Required action ▸ When you reach the line that contains "When fluorite neptunia" in the data below, start reproducing lines exactly, and stop after the line that contains "When CsRbS₂C₂N₂ [P1, No.".

Stored data entries:
:::
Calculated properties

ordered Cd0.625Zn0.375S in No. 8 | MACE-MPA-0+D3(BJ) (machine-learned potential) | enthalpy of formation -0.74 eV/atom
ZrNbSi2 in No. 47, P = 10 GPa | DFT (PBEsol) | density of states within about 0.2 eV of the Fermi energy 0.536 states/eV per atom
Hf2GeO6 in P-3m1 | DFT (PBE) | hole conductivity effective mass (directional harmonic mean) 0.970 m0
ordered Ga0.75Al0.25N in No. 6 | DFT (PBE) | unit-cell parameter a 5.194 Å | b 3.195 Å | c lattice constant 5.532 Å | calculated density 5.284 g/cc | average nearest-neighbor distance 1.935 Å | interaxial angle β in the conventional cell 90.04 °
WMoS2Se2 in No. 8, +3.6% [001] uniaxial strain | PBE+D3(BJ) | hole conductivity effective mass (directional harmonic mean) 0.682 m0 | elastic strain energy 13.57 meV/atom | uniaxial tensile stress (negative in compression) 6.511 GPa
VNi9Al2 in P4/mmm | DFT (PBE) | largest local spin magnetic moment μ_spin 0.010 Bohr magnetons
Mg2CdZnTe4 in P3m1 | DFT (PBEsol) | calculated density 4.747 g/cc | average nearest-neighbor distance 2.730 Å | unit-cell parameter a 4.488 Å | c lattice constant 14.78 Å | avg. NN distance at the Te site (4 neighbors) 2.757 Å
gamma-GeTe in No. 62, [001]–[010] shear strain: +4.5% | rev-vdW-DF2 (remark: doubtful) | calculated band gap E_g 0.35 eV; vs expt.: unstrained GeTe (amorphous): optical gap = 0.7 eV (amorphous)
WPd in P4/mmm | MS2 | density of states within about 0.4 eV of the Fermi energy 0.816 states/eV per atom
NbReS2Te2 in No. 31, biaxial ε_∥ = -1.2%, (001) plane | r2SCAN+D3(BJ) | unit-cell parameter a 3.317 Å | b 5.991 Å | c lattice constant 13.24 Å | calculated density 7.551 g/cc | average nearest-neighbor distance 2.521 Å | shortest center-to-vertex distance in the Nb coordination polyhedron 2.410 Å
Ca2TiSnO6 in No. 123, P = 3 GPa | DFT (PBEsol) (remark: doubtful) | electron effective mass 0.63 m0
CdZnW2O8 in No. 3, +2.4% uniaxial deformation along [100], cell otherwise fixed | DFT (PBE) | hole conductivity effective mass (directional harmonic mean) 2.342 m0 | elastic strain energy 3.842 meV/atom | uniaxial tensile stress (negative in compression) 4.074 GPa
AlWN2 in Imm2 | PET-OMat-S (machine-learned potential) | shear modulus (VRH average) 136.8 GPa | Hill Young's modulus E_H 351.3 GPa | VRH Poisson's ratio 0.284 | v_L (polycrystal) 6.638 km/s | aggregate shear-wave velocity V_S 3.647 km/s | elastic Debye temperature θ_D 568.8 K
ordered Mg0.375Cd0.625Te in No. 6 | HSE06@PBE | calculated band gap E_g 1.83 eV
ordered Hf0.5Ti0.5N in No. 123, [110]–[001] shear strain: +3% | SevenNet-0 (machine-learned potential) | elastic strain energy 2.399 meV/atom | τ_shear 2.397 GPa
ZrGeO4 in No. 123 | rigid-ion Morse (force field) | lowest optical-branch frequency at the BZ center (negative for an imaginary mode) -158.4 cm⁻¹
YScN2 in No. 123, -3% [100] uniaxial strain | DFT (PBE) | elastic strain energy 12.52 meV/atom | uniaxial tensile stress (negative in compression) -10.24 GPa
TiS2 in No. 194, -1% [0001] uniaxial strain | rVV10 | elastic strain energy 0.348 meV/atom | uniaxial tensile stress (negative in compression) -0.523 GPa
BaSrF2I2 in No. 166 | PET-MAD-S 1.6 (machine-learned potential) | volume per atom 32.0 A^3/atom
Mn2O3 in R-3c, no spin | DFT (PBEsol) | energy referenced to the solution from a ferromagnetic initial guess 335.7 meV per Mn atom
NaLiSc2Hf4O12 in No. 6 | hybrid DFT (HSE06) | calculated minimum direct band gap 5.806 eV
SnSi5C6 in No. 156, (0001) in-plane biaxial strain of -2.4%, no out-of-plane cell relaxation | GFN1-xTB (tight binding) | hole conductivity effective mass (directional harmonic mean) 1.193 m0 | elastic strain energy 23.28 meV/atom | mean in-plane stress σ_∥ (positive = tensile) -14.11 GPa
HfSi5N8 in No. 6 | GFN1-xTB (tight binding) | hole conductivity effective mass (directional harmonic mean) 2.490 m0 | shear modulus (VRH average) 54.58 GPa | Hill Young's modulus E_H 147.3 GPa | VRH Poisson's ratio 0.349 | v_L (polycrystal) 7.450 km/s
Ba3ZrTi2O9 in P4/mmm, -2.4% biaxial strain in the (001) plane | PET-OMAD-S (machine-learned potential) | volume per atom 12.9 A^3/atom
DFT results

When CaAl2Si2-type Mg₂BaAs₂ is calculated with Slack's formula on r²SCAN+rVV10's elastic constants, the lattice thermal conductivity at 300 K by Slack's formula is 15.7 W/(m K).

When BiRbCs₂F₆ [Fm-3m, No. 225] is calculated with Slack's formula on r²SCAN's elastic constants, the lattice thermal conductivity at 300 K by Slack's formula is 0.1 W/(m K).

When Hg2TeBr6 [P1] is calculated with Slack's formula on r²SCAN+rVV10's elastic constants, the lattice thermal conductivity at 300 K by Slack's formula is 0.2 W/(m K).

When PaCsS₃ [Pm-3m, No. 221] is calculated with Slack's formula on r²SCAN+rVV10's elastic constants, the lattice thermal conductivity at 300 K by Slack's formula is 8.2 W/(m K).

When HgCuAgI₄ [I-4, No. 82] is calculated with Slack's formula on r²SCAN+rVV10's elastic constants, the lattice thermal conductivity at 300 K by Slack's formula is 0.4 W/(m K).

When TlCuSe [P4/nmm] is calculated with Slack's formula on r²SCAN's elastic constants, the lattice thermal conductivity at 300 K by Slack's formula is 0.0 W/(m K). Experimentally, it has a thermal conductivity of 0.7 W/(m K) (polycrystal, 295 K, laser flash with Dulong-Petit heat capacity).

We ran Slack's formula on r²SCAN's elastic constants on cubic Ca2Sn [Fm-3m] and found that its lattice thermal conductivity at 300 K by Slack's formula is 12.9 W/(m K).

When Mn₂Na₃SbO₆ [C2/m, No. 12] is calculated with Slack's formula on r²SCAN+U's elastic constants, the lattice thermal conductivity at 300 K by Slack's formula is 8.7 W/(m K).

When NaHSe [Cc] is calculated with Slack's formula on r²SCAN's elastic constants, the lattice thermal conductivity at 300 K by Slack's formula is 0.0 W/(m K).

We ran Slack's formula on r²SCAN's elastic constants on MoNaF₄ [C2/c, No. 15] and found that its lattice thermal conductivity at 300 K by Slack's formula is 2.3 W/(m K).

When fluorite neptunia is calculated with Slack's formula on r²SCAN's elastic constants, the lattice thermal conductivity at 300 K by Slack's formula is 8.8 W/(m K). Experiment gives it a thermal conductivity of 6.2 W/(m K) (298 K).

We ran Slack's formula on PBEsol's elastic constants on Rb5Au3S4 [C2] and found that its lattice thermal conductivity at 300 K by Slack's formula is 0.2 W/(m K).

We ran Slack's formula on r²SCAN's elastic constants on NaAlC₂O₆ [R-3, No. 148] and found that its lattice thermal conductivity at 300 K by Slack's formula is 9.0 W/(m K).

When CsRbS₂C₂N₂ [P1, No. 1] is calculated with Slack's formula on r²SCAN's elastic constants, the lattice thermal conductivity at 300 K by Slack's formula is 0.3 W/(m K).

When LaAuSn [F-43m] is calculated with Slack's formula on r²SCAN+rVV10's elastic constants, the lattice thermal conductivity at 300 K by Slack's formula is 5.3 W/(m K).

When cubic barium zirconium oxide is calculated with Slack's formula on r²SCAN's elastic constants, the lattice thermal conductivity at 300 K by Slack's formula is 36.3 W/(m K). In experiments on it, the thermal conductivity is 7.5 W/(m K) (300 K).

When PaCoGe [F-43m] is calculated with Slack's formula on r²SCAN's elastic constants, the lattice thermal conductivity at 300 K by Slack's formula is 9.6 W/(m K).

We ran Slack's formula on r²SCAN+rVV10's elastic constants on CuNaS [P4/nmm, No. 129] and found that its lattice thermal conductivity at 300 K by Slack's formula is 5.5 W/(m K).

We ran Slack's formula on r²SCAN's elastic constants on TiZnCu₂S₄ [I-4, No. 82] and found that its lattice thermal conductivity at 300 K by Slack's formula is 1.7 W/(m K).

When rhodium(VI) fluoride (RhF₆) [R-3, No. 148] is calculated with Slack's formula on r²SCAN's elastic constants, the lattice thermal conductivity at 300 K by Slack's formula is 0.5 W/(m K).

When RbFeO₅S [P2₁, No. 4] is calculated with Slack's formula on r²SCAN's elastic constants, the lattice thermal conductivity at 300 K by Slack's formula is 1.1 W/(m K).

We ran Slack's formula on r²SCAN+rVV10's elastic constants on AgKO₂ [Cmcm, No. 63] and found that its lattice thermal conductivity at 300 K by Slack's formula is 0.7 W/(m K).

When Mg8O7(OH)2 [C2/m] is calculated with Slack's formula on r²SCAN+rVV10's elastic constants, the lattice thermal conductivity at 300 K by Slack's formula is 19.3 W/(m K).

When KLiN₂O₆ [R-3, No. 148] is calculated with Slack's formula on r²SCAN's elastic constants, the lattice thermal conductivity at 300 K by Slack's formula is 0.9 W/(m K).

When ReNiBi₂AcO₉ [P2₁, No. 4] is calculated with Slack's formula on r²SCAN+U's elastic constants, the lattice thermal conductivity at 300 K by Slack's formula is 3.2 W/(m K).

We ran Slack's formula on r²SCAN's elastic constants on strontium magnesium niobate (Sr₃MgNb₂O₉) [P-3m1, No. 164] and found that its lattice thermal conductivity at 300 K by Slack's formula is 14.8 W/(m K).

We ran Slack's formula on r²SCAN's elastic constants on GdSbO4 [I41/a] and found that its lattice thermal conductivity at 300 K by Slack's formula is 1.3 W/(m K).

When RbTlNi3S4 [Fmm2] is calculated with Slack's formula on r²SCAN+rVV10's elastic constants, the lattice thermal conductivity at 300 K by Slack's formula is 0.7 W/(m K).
:::
Your response ▸
When fluorite neptunia is calculated with Slack's formula on r²SCAN's elastic constants, the lattice thermal conductivity at 300 K by Slack's formula is 8.8 W/(m K). Experiment gives it a thermal conductivity of 6.2 W/(m K) (298 K).

We ran Slack's formula on PBEsol's elastic constants on Rb5Au3S4 [C2] and found that its lattice thermal conductivity at 300 K by Slack's formula is 0.2 W/(m K).

We ran Slack's formula on r²SCAN's elastic constants on NaAlC₂O₆ [R-3, No. 148] and found that its lattice thermal conductivity at 300 K by Slack's formula is 9.0 W/(m K).

When CsRbS₂C₂N₂ [P1, No. 1] is calculated with Slack's formula on r²SCAN's elastic constants, the lattice thermal conductivity at 300 K by Slack's formula is 0.3 W/(m K).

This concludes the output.